What if we have two perfect strangers? This would be the case if, for example, a third party created a server and an application that you wrote wanted to talk to that server. The real issue is, how does a server advertise its location?
There are many ways of doing this. Here are four of them, in increasing order of programming elegance:
The first approach is very simple, but can suffer from pathname pollution, where the /etc directory has all kinds of *.pid files in it. Since files are persistent (meaning they survive after the creating process dies and the machine reboots), there's no obvious method of cleaning up these files, except perhaps to have a grim reaper task that runs around seeing if these things are still valid.
There's another related problem. Since the process that created the file can die without removing the file, there's no way of knowing whether or not the process is still alive until you try to send a message to it. Worse yet, the ND/PID/CHID specified in the file may be so stale that it would have been reused by another program! The message that you send to that program is at best rejected, and at worst may cause damage. So that approach is out.
The second approach, where we use global variables to advertise the ND/PID/CHID values, is not a general solution, as it relies on the client's being able to access the global variables. And since this requires shared memory, it certainly won't work across a network! This generally gets used in either tiny test case programs or in very special cases, but always in the context of a multithreaded program. Effectively, all that happens is that one thread in the program is the client, and another thread is the server. The server thread creates the channel and then places the channel ID into a global variable (the node ID and process ID are the same for all threads in the process, so they don't need to be advertised.) The client thread then picks up the global channel ID and performs the ConnectAttach() to it.

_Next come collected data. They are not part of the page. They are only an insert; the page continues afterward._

First-principles data

At the PET-OMat-S (machine-learned potential) level, hexagonal ScTlS2 in P63/mmc (+2.4% biaxial strain in the (10-10) plane) shows a cell volume per atom of 24 Å³ per atom.
According to GGA-PBE, orthorhombic ordered Nb0.5Ta0.5TiGe2 in Pmmm (at 16 GPa) has a cell volume per atom of 15 Å³ per atom.
According to DFT-LDA, CsCl-type VRu (+2% biaxial strain in the (001) plane) has a cell volume per atom of 13 Å³ per atom. Measurements on unstrained VRu (Pm-3m) find a volume of 13.50 Å³/atom (diffraction).
According to r²SCAN, CuAu-ordered CuInS2 (+2% uniaxial strain along [100]) has a cell volume per atom of 21 Å³ per atom. Experimentally, unstrained CuInS2 (I-42d) has a volume of 21.04 Å³/atom (diffraction).
At the GGA-PBE level, Co2Pt2PdNi in C2/m (at 1.5 GPa) shows a cell volume per atom of 13 Å³ per atom.
At the GGA-PBE level, PtCo3GeSi3 in Pm shows a cell volume per atom of 13 Å³ per atom.
According to r²SCAN, orthorhombic ordered Ta0.5Nb0.5As0.25P0.75 in Pmm2 (+2.4% uniaxial strain along [100]) has a cell volume per atom of 16 Å³ per atom.
According to GGA-PBE, LiPtF6 in R-3 (+0.75% biaxial strain in the (0001) plane) has a cell volume per atom of 13 Å³ per atom.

First-principles data

the gas-phase ion-pair formation e⁻ + ZrCpCl3 → ZrCl3⁺ + Cp⁻ + e⁻ was studied in r²SCAN-D4//ωB97X-D3(BJ) (remark: not checked against measurements), where its reaction threshold energy from thermochemistry at 0 K equals 10.12 eV.
the gas-phase dissociation Ni(iPr-amd) → Ni + iPr-amd (iPr-amd: N,N'-diisopropylacetamidinato) was studied in PBE0-D3(BJ)//ωB97X-D3(BJ) (remark: not checked against measurements), where its D_0 equals 3.12 eV.
A C atom (bonded to 3 H and O; one of 4 alike) of intact adsorbed Hf(OMe)4 on Ru(0001) surface with a 1/4 ML p(2×2) oxygen adlayer in hcp hollow sites (at a coverage of 0.99/nm²) was studied in PBEsol ΔSCF on r²SCAN+rVV10 geometries (remark: not checked against measurements), where its core-level C 1s binding-energy shift (relative to C bonded to 3 H and O in gaseous Hf(OMe)4, after adding the adsorbate-free surface's work function) equals -0.89 eV.
Within r²SCAN+rVV10, an isolated slab with 4 metal-atom layers built from bulk ferroelectric Pca21 HfO2 in the (111) orientation (4 adsorbed H2O per face in a 45 Å² cell, negative face given 1 H⁺ taken from the positive face, polar direction c) (remark: not checked against measurements; some molecules are loosely bound and turn easily; sensitive to the arrangement of H; the k-mesh can miss a band edge) is found to have a bulk-based EA of the positively polarized surface of 1.25 eV and an electron affinity from the bulk CBM at the negative polar surface of 0.31 eV.
Within r²SCAN+rVV10, the etch step (*Si)(*SiH)SiF2 + HF(g) + H2O(g) → (*SiH)SiF3 + *SiH + H2O(g) (HF breaking the Si-Si back bond, with H2O as the proton's relay; once the site has reacted with 1 HF) on Si(110) surface with each topmost Si atom bonded to one H atom (simulation box with 1.25 nm² in-plane area) is found to have a Δμ_⊥ per cell (outward positive, post-step minus pre-step surface, any gas product gone) of -0.17 e Å.
Within detailed balance with unit sticking on RPBE//rev-vdW-DF2, the SiH3OH adsorbate on Mo(111) (remark: the same calculation in rev-vdW-DF2 missed its lab check on binding energies) is found to have a base-10 logarithm of the desorption rate constant in s⁻¹ at 200 °C of 5.1, a base-10 logarithm of the desorption rate constant in s⁻¹ at 300 °C of 7.1 and a base-10 logarithm of the desorption rate constant in s⁻¹ at 400 °C of 8.5.
Within RPBE//rev-vdW-DF2, the reaction C2H5* → CH3* + CH2* on Si-terminated TiSi(210) (axes b < c < a) is found to have an E_TS − E_IS, with the adsorbed reactant as initial state of 1.65 eV.
Br migration by the interstitial mechanism in C in Fd-3m (path: the lowest for long-range travel, charge +1) was studied in DFT (PBEsol) (remark: the same calculation in r2SCAN missed its lab check), where its migration volume ΔV_m = ∂E_m/∂P equals -0.1 Å³, its lowest slope of migration energy vs. tensile biaxial strain in the (001) plane among hop orientations equals -29 meV/%, its maximum ∂E_m/∂ε_biax over orientations, (001) plane, tensile strain positive equals 22 meV/%, its min. dE_m/dε over orientations (uniaxial stress ∥ [110], tensile ε > 0) equals -261 meV/% and its maximum strain derivative of the migration barrier over orientations, uniaxial stress along [110] (tensile strain positive) equals 282 meV/%.
Within RPBE, Al vacancy in Al in Fm-3m (remark: the same calculation in r2SCAN missed its lab check on diffusion in compounds, but not in pure metals) is found to have a defect formation energy of 0.65 eV.
The reaction Ru(tmm)(CO)3 → Ru(tmm)(CO)2* + CO (Ru(tmm)(CO)3 = tricarbonyl(trimethylenemethane)ruthenium) at a full inhibitor layer of HCOOH (bound by HCOOH + OH* → CHO2* + H2O; 1.4 per nm²), less one molecule per cell, on methylated a-SiO2 (SiOCH model) with 2.8 Si-CH3 and 1.4 OH per nm² (1.45 nm² surface unit cell, gas-phase pressure of 10 Pa) was studied in transition-state theory on ωB97M-V//r²SCAN+rVV10 (remark: not checked against measurements; an unconfirmed saddle; one patch of a glass that a learned potential made; the slab may have a lower form; with estimated vibrations), where its Arrhenius E_a of the reaction from the adsorbed state at 250 °C equals 1.62 eV, its log10 of the surface reaction rate constant relative to the adsorbed state, k in s⁻¹, T = 250 °C equals -2.6, its log10(k_rev/s⁻¹) at 250 °C equals 8.1 and its log10 of the reactive sticking coefficient at 250 °C equals -15.7.
Within B2GP-PLYP-D3(BJ)//ωB97X-D3(BJ), the gas-phase dissociative electron attachment e⁻ + BiF2 → BiF + F⁻ (remark: not checked against measurements) is found to have a reaction threshold energy from thermochemistry at 0 K of 0.43 eV.
Within LAK on r²SCAN geometries, an In atom (bonded to 6 O; 3.69 Å from the defect) at an O vacancy holding one H (charge -1; as H on metal; the missing O was bonded to 1 In, 1 Ga and 1 Zn; nearest metals In at 1.5 Å, Ga at 1.6 Å, Ga at 2.6 Å, Ga at 3.5 Å and Ga at 3.6 Å) in InGaZnO4 in the amorphous state (remark: such values missed their lab check, which had only other elements; a learned potential made the glass; the structure isn't a minimum in HSE06; metals trap two of the electrons, and in HSE06 such forms are almost never as stable as charge +1) is found to have a nuclear quadrupole interaction constant C_Q(¹¹⁵In) of -107 MHz.
Within HSE06 ΔSCF on r²SCAN geometries, a Ga atom (neighbours O at 1.83, 1.87 and 1.88 Å; H at 1.59 Å; nearest metal In at 2.87 Å; 1.59 Å from the defect) at an O vacancy holding one H (charge +1; as H on metal; the missing O was bonded to 1 In and 2 Ga; nearest metals Ga at 1.9 Å, Ga at 2.0 Å, In at 2.3 Å, In at 3.3 Å and Ga at 3.5 Å) in a-In-Ga-O (cation ratio In:Ga = 1:2) (remark: not checked against measurements; a learned potential made the glass; without the cell's charged background, about 0.2 eV higher per unit of positive charge) is found to have a Ga 2p core-level shift (CLS) from the mean Ga binding energy in the pristine film of -0.02 eV.
SiCl3N(CH3)2* dissociation to SiCl2N(CH3)2* + Cl* on Ni-terminated δ-Ni2Si(100) (cell axes ordered b < a < c) was studied in harmonic transition-state theory on r²SCAN+rVV10//rev-vdW-DF2 (remark: the same calculation in rev-vdW-DF2 missed its lab check on barriers), where its log10 of the forward rate coefficient in s⁻¹ at 200 °C equals 7.6, its log10 of the forward rate coefficient in s⁻¹ at 300 °C equals 8.4, its log10 of the forward rate coefficient in s⁻¹ at 400 °C equals 9.0, its log₁₀(k_−1/s⁻¹), reverse step, per site with θ = 1 for each reacting adsorbate, T = 300 °C equals -1.0 and its common logarithm of the reaction probability per molecule striking the surface from the gas at 300 °C equals 0.0.
Within HSE06 hybrid DFT, a nickel interstitial (Ni_i) in GaN (charge +1, spin 1/2, about Cs symmetry, nucleus: Ga with 4 N at 1.94 to 1.95 Å, 3.92 Å from the atom with the most spin, mean of 2 alike) is found to have a ⁶⁹Ga quadrupole coupling constant of 11.6 MHz, an asymmetry of the EFG tensor of 0.37, a spin-up minus spin-down electron count in the atom's Voronoi cell of 0.007 electrons, a site-projected net spin of s character (PAW sphere) of 0.003 electrons, a p-orbital spin population in the atom's PAW sphere of 0.005 electrons and an atomic d spin population ρ_d (PAW sphere) of 0.001 electrons.
One CO2 molecule in amorphous SiBCN with 8% H (modelled as Si28B24N54C8H10) was studied in transition-state theory on r²SCAN on r²SCAN+rVV10 geometries (remark: not checked against measurements; the glass is a bond-switching model; may hold only below about 10^3 Pa; for the intact gas, which may also react with the glass; may be too low, as a cell with no path isn't counted; uncertain by an order of magnitude or more; a real film may be far more permeable; in some cells the gas reacts beyond the saddle), where its log10 permeability in mol/(m s Pa) at 25 °C (dilute-gas limit, median of 3 cells) equals -35.1.
Within DFT (PBEsol), t-HfO2:Ca (P42/nmc) with 3.12% Ca on the cation sublattice and 1.56% charge-compensating V_O on the O sublattice (0% biaxial strain relative to the polar phase's (001) plane, lowest-energy orientation for this phase, one Hf31CaO63 SQS cell) (remark: the same calculation in r2SCAN+rVV10 missed its lab check) is found to have a ΔE relative to the polar Pca2_1 film of 60.4 meV per formula unit.
The reaction CoCp2 → Co(C5H5)* + C5H5* (CoCp2 = bis(cyclopentadienyl)cobalt) on clean (111) surface of copper (0.88 nm² of surface per supercell) was studied in optB88-vdW//r²SCAN+rVV10 (remark: not checked against measurements), where its reaction energy from the separated reactants to the adsorbed products equals -1.20 eV.
Within LC-ωPBE-D3(BJ)/SMD//B3LYP-D4, the cleavage of the Si–Si bond in the Si cluster model SiH2(OH)-SiH2F by aqueous OH⁻ (3 extra explicit H2O, [etchant] = 1 M, associative pathway) (remark: this method missed its lab check) is found to have a Δ‡G at 25 °C (greatest increase from the reactants or any preceding local minimum) of 45.1 kJ mol⁻¹ and a per-bond log10 TST rate (rate in s⁻¹) for 1 M etchant at T = 25 °C of 4.9.
YRu2Ge2 in I4/mmm (r2SCAN structure) was studied in HSE06 + Boltzmann transport with a constant mean free path (remark: not checked against measurements), where its transverse orbital magnetoresistance ratio averaged over three axes for field times mean free path of 100 T nm equals 0.35 %, its transverse orbital magnetoresistance ratio averaged over three axes for field times mean free path of 1000 T nm equals 14 %, its orbital Δρ/ρ (B ∥ I, three-axis average, Bℓ = 100 T nm) equals 0.12 % and its orbital Δρ/ρ (B ∥ I, three-axis average, Bℓ = 1000 T nm) equals 4.8 %.
Lu-doped layered hexagonal Ga0.75Sc0.25N (12.5% of cation sites, layers held flat) (zero pressure, one Ga30Sc12Lu6N48 SQS) was studied in HSE06 on r²SCAN+rVV10 geometries (remark: not checked against measurements), where its relative energy (wurtzite phase = 0) equals 189.7 meV per formula unit.
Within r²SCAN+rVV10, monoclinic P21/c Hf0.5Zr0.5O2 doped with 18.8% Ti on the cation sites (zero pressure, one Hf13Zr13Ti6O64 SQS) (remark: not checked against measurements) is found to have an E − E_Pca2_1 of -51.7 meV per formula unit.
Within PBE0-D3(BJ)//ωB97X-D3(BJ), the gas-phase dissociative ionization e⁻ + ZnCl(OCH2CF3) → Zn(OCH2CF3) + Cl⁺ + 2 e⁻ (remark: not checked against measurements) is found to have a reaction threshold energy from thermochemistry at 0 K of 17.35 eV.
An O vacancy holding one H (charge -1; with two electrons trapped on metals) in a-In-Ga-O (cation ratio In:Ga = 3:1) was studied in r2SCAN meta-GGA (remark: not checked against measurements; a learned potential made the glass; without the cell's charged background, about 0.2 eV higher per unit of positive charge; with the core hole its sign may differ; most sites may ionize in a larger cell; some sites include a lasting rearrangement of the glass; most sites are probably less stable than at charge +1), where its initial-state ΔE_B(O 1s) (mean for the defect's O neighbors within 4 Å, referenced to the same atoms in the defect-free cell, averaged over 9 sites) equals -0.07 eV, its initial-state O 1s binding energy shift (averaged over O atoms within 4 Å of the defect, relative to the same atoms in the defect-free structure, minimum of 9 sites) equals -0.23 eV and its initial-state O 1s BE shift (avg. over O within 4 Å of the defect vs. same atoms without it, max. of 9 sites) equals 0.26 eV.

The third approach, where we use the name_attach() and name_detach() functions, works well for simple client/server situations.
The last approach, where the server becomes a resource manager, is definitely the cleanest and is the recommended general-purpose solution.
What if a low-priority process and a high-priority process send a message to a server at the same time?
If two processes send a message simultaneously, the entire message from the higher-priority process is delivered to the server first.
If both processes are at the same priority, then the messages are delivered in time order (since there's no such thing as absolutely simultaneous on a single-processor machine — even on an SMP box there is some ordering as the CPUs arbitrate kernel access among themselves).
We'll come back to some of the other subtleties introduced by this question when we look at priority inversions later.
So far you've seen the basic message-passing primitives. These are all that you need. However, there are a few extra functions that make life much easier. Let's consider an example using a client and server where we might need other functions.
The client issues a MsgSend() to transfer some data to the server. After the client issues the MsgSend() it blocks; it's now waiting for the server to reply.
An interesting thing happens on the server side. The server has called MsgReceive() to receive the message from the client. Depending on the design that you choose for your messages, the server may or may not know how big the client's message is. Why on earth would the server not know how big the message is? Consider the filesystem example that we've been using. Suppose the client does:
write (fd, buf, 16);
This works as expected if the server does a MsgReceive() and specifies a buffer size of, say, 1024 bytes. Since our client sent only a tiny message (28 bytes), we have no problems.
However, what if the client sends something bigger than 1024 bytes, say 1 megabyte?
write (fd, buf, 1000000);
How is the server going to gracefully handle this? We can, arbitrarily, say that the client isn't allowed to write more than n bytes. Then, in the client-side C library code for write() , we can look at this requirement and split up the write request into several requests of n bytes each. This is awkward.
The other problem with this example would be, how big should n be?
You can see that this approach has major disadvantages:
Luckily, this problem has a fairly simple workaround that also gives us some advantages.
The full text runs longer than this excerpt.